How has veganism changed in the last few decades?
Vegetarianism was once seen as a hippy alternative lifestyle but has now become accepted and mainstream
50s years ago you would probably be a vegan for animal rights reasons, and be a hippy dippy, beardy sandal wearer (nothing wrong with that!)
But it feels like veganism is just at the tipping point of becoming mainstream and more accessible as evidenced by these dishes and products we’re going to have a look at.
Why do you think it has become so popular in recent years?
It’s becoming more popular as people have become more conscious of the effect animal products have on their body, and on the planet, as well as a rising consciousness about the inhumane treatment of animals.
What are your predictions for the future of veganism?
We like to think we are part of the movement to make it cool and exciting to make vegan choices.
If everyone could have one day a week off meat like #meatfreemonday and another day vegan, that would make a huge difference to the world. We would like to contribute to that.
Tell us a little bit about your pulled pork recipe?
It’s based on a traditional pulled pork recipe – I worked with Doctor Smoke a few years back, an American BBQ expert and I’ve learned a lot about pulled pork except we’ve substituted the sugar in the sauce with coconut sugar and maple syrup and we’ve substituted the pork for jackfruit.
Where is jackfruit from?
Jackfruit is from South East Asia and India, it’s an enormous tree fruit (the largest in the world), spikey fruit, grows up to nearly a meter.
The easiest way to get it is tinned from Asian supermarkets, get the young green jackgruit in brine (not syrup) – and it’s a great vegan storecupboard item.
Why is jackfruit a good substitute for pulled pork?
The reason why jackfruit works is because ripe it tastes a bit like an earthy pineapple with a bit of mango, but the young green flesh has the ability to take on any flavour that its cooked in.
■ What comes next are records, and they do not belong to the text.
Lu2GeO5 [C2/c] by ML-r2SCAN meta-GGA (remark: without LO-TO splitting) => highest phonon wavenumber at q = 0 (without LO–TO splitting) 848 cm^-1
tetragonal Ce5Si4(100) surface [P41212] by ML-r2SCAN meta-GGA => workfunction 3.01 eV
NaPSnCl6 [P312] by ML-r2SCAN+rVV10 => CBM effective mass 1.19 m_e
amorphous HfO2 with a Sr3Nb overlayer, with 4.5 interfacial O atoms per nm² by ML-r2SCAN meta-GGA (remark: a learned potential made the glass; this method failed a lab check) => effective work function (EWF) 3.26 eV
YTe2S homobilayer by ML-r2SCAN+rVV10 (remark: this method failed a lab check) => W_sep 0.390 J m-2
scandium silicon aluminum oxynitride glass (Si/(Sc+Si+Al) = 0.37, Al/(Sc+Si+Al) = 0.2, N/(N+O) = 0.37) by an ML model of a learned potential => mass per unit volume 3.28 g/cm^3
MgIn4S7 [C2] by ML-HSEsol => ε(0) 8.7
La2MgRh4Si3 [P-4m2] by ML-r2SCAN meta-GGA => modulus of rigidity (G) 40.0 GPa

Neural-network predictions for known or invented materials

ML-r2SCAN+rVV10 gives Ba₂C₂FKO₆ [P6₃/mmc] a hole effective mass of 2.22 m_e.
ML-r2SCAN predicts that N₆SbScTe [P3̄1c] has a hole effective mass of 1.05 m_e.
ML-r2SCAN+rVV10 predicts that Ba₂CeBeSe₅ (barium cerium beryllium selenide) [Cmc2₁] has a hole effective mass of 1.53 m_e.
ML-r2SCAN+U predicts that CuCrF₈ (copper chromium fluoride) [P1̄] has a hole effective mass of 12.7 m_e.
ML-r2SCAN+U predicts that B₂O₁₂Rb₃Ta₃ [P6̄2m] has a hole effective mass of 5.8 m_e.
ML-HSE06 with spin-orbit coupling where it matters, averaged at 300 K, over all directions gives Y₂SnS₅ (yttrium tin sulfide) [Imm2] a direction-averaged hole mass from HSE06 of 0.96 m_e.
ML-r2SCAN+U predicts that GdAlF₆ (gadolinium aluminum fluoride) [R3̄] has a hole effective mass of 10.4 m_e.
ML-r2SCAN+rVV10 predicts that CsF₆I₆KNa₁₀ [P1̄] has a hole effective mass of 2.62 m_e.
ML-r2SCAN gives Ra4Pu2Ni8Pt2S12O7 [P2/c] a hole effective mass of 8.8 m_e.
ML-r2SCAN+rVV10 predicts that Zr₂GaBr₅ (zirconium gallium bromide) [Amm2] has a hole effective mass of 0.42 m_e.
ML-r2SCAN+rVV10 gives C₁₀H₈Cl₂O₃ [Cc] a hole effective mass of 9.3 m_e.
ML-r2SCAN gives KCe₂N₃ (potassium cerium nitride) [P6₃/mmc] a hole effective mass of 1.69 m_e.
ML-r2SCAN+rVV10 gives RbPdPS4 [Fmm2] a hole effective mass of 2.84 m_e.
ML-r2SCAN gives Be2GeON2 [Cmc21] a hole effective mass of 1.36 m_e.
ML-r2SCAN, averaged at 300 K, over all directions gives Li₄CuTaO₆ (lithium copper tantalum oxide) [C2] an average hole effective mass of 4.3 m_e.
ML-r2SCAN gives Ag2F3 [C2/c] a hole effective mass of 3.9 m_e.
ML-r2SCAN predicts that F₇SiY [P2₁] has a hole effective mass of 15.6 m_e.
ML-r2SCAN+rVV10 predicts that C₁₃H₁₁Cl₂NO [P1̄] has a hole effective mass of 8.4 m_e.
ML-HSE06 with spin-orbit coupling where it matters, averaged at 300 K, over all directions gives CaPdF5 [Immm] a direction-averaged hole mass from HSE06 of 0.46 m_e.
ML-r2SCAN predicts that C₅Ca₅Mg₄O₂₀Zn₆ [Pmn2₁] has a hole effective mass of 3.4 m_e.
ML-r2SCAN+rVV10 predicts that NaAgPdBr6 [P-31c] has a hole effective mass of 2.77 m_e.
ML-r2SCAN gives SrCu(SeO3)2 [Pmm2] a hole effective mass of 7.0 m_e.
ML-r2SCAN+rVV10 gives Li₂Mo₃SSe₃ [P1] a hole effective mass of 2.15 m_e.
ML-r2SCAN+rVV10 predicts that KCrP2SeS6 [C2] has a hole effective mass of 3.4 m_e.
Values estimated by a neural network for real and hypothetical materials (not first-principles results):

We ran ML-r2SCAN on orthorhombic La₆Cu₅ intermetallic [Immm, orthorhombic] and found that its ⟨ε2^inter⟩ (800–2500 nm) is 36.7.

When Y8P3NO4 [R-3m] is calculated with ML-r2SCAN, the ⟨ε2^inter⟩ (800–2500 nm) is 12.8.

PLUS – it shreds!
Tell me about your aubergine “bacon” pancakes
These are the buckwheat & chia pancakes, one of our best selling brunch dishes in Redemption. We top it with coconut yoghurt, banana, maple syrup and pecan nuts.
We’ve been working on a vegan bacon substitute for a while now and we thought we’d share our work in progress with you before we put it with the panckakes on the menu.
I’ve sliced the aubergine thinly with a smokey glaze and baked it in the oven until crisp.
Why is aubergine a good substitute / “similar” to bacon?
If you think about having bacon for breakfast, it’s a thing of substance with a bit of sweetness and saltiness to it. So the aubergine works as it is spongy and able to take on sweet and salty flavour and then it has the ability to dry out and get crispy.
Aubergine is tipped to be the next avocado, why do you think this is?
Aubergines are fantastic but it’s a bit faddy to say that a vegetable is trendy or not. There is no such thing as the next avocado – it is mother nature’s perfect fast food!